Despite the failure of the latest attempt, SpaceX will be encouraged by the landing accuracy of the Falcon 9 and the bigger-picture success of its guidance, navigation and control (GNC) system in bringing the booster back to the drone ship. The GNC also worked as designed during the prior landing attempt in January, which ended in the destruction of the vehicle following a hard touchdown on the edge of the platform." In related news, SpaceX is hoping to attempt its next landing on solid ground.

Video from the barge

[Bruce+Perens]

A video from the barge itself is here. Everything goes wrong in the last second of landing, with over-correction putting it down on one leg, and then the leg crumples.

Re:Video from the barge

[DerekLyons]

Kind of makes me wonder if using the barge as such a small target is contributing to the hard landings, simply because it's such a tiny target relative to the area that the rocket has to come down on

Since the first attempt hard landed because it ran out of attitude control gas, and the second hard landed because of a control valve problem... how would a larger target have helped? In case of the first attempt, you've still got to control your attitude regardless of the size of the field. In the second, the size of the field is irrelevant if you can't properly control the vehicle in the first place.

Seriously, don't be misled by the frantic activity in the final seconds of the most recent attempt. That burst of activity was the vehicle attempting to null it's horizontal velocity and then trim it's attitude before landing - something it has to do regardless of the size of the field.

The basic flaw in the landing sequence isn't the size of the target, it's the design of the vehicle. Its minimum T/W ratio is well over unity at landing, meaning it can't hover, can't ease itself down, and you have to take great care to not end up with positive vertical velocity. The only way it can land (with any reasonable sized target) is to approach at high speed, then at the last second try to null horizontal velocity without excessively reducing vertical velocity (I.E. bouncing), followed by a return to vertical and touchdown.

You could avoid this by having a circle of paved ground a quarter to half a mile in diameter - but that's not cheap to build or maintain given the need to resist a rocket's exhaust. Long term, given that the tests are essentially free*, it's cheaper and easier to figure out how to land precisely on a smaller target.

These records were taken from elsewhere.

ML-r2SCAN+rVV10 with HSE06 band edges gives tetragonal TiAlN2(001) [rock salt (100)]/cubic cesium hexachlorostannate (100) (remark: this method failed a lab check) a φ_Bn of 0.7 eV.
ML-r2SCAN with HSE06 band edges predicts that Cr on Ga's site in CuGa2AsSe2 in I-4m2 (remark: further charges may be stable) has a transition level ε(+1/0) measured from the VBM of 0.2 eV.
ML-HSE06 + spin-orbit coupling gives Zn0.9375Cd0.0625Se/In0.0625Ga0.9375As0.875P0.125 on Al0.375Ga0.625As(001) (remark: this method failed a lab check) a VBO (Zn0.9375Cd0.0625Se relative to In0.0625Ga0.9375As0.875P0.125) of -0.8 eV.
ML-r2SCAN+rVV10 predicts that amorphous Hf86Sr14 oxynitride with 10% N (remark: a learned potential made the glass) has an E-modulus of 132 GPa.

Approximate values from a learned model for real and hypothetical materials (not calculations).

- K (110)–rutile-structured SnO2 (110) interface: ML-r²SCAN+rVV10 (remark: this method failed a lab check) interfacial cleavage energy 1.50 J/m²
- ScCu3 (I4/mmm): ML-DFT-r2SCAN E_form -0.13 eV per atom
- RbBa2CrBr8 (P2/m): ML-r²SCAN+U+rVV10 mh* 3.8 m0
- Cd2TeSe (P-4m2), F on Se's site: ML-DFT-HSE06 (remark: further charges may be stable) (0/1+) level relative to the valence band maximum 1.35 eV
- Rb10Nb5Se11BrCl18 (P-1): ML-r²SCAN+rVV10 mh* 5.1 m0
- amorphous Al0.71Zr0.23Ga0.06Ox: ML-r²SCAN+rVV10 (remark: a learned potential made the glass) dens. 3.93 g/cm^3
- ZrWZn (Pnma): ML-DFT-r2SCAN electron-phonon resistivity at 300 K 43.2 μΩ-cm
- hexagonal MoS2 (0001)/rhombohedral Ba3Nb2O8 (01-12) junction: ML-r²SCAN+rVV10 with HSE06 band edges barrier height for holes going from MoS2 to Ba3Nb2O8 1.44 eV
- La2Rh3Si4 (P21/c): ML-DFT-r2SCAN estimated band-gap energy 0.00 eV
- AgGa2S4 (P-42m): ML-DFT-r2SCAN (remark: without LO-TO splitting) highest phonon wavenumber at q = 0 (without LO–TO splitting) 363 cm⁻¹
- amorphous Hf-Pb-Sr-O-N (cation ratio Hf:Pb:Sr = 82:9:9, N/(N+O) = 0.5): ML-DFT-r2SCAN (remark: a learned potential made the glass) static k value 23.5
- Mg4Mn3Ge3Rh7 (C2/m), neutral Mg vacancy defect (Vac_Mg), magnesium chemical potential at its upper limit: ML-DFT-r2SCAN defect formation enthalpy ΔHf 1.95 eV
Estimates, from a fitted model

Columns: ML-estimated Poisson's ratio; ML-estimated point of fusion [K]
TiZr4ON4: 0.26 2900
GdB5O9: 0.28 1400
Na3InI3Br3: 0.31 640
AlGaCo4Au6: 0.37 1200
Sr(HO)2: 0.24 1000
La2InNi9: 0.32 1500
Zr2Ni0.87Fe0.13: 0.40 1300
La0.43Ho2.57NbSe7: 0.27 1700
Ca3Ge2O7: 0.32 1700
Mo0.95W0.05C1.007: 0.22 2900
TiHfGaN: 0.24 2200
Sc3Ti2: 0.30 1500
KH3(SO3)2: 0.28 470
Sm2CaGa2O7: 0.29 1900
Rb0.95K0.05F: 0.29 1000
P6/mmm PrHf5: 0.28 2100
Sn5Rh6: 0.32 1600
Ru4GaAl3: 0.28 2100
CaZn2N1.9Ru0.1 (I4/mcm, tetragonal): 0.24 1600
SrTeH4O6: 0.30 910
MgP2 (P6/mmm, hexagonal): 0.30 1300
LuRuB4: 0.21 2400
Rb3BS0.6Te2.4: 0.28 820
TaC0.2475N0.7425: 0.26 3100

Neural-network predictions for real and hypothetical materials:

| Crystal | Symmetry | Case | Method | Migration barrier [eV] |
|---|---|---|---|---|
| VFeB | Cmcm, #63 | interstitial B (B_i) diffusion, path: the easiest | ML-r2SCAN on a learned potential's paths | 1.6 |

* The first stage is bought and paid for by the launch customer - and so long as the added equipment for landing poses no undue risk during ascent, they don't care what happens to it after separation.

Re:Video from the barge

[Bruce+Perens]

If there's one thing they should work on, it's not thrusters but having the capability to throttle to hover. That would potentially change the entire low approach. It is complicated by the fact that engine performance goes nonlinear in the low range.

Re: Video from the barge

Their ultimate goal is to land this on another planet, then take back off. That is why they are working so hard on unassisted landing.

Re:You Can See

That would require strengthening the body to withstand forces from other directions. More weight. This is a kludge and the wrong way to solve the problem.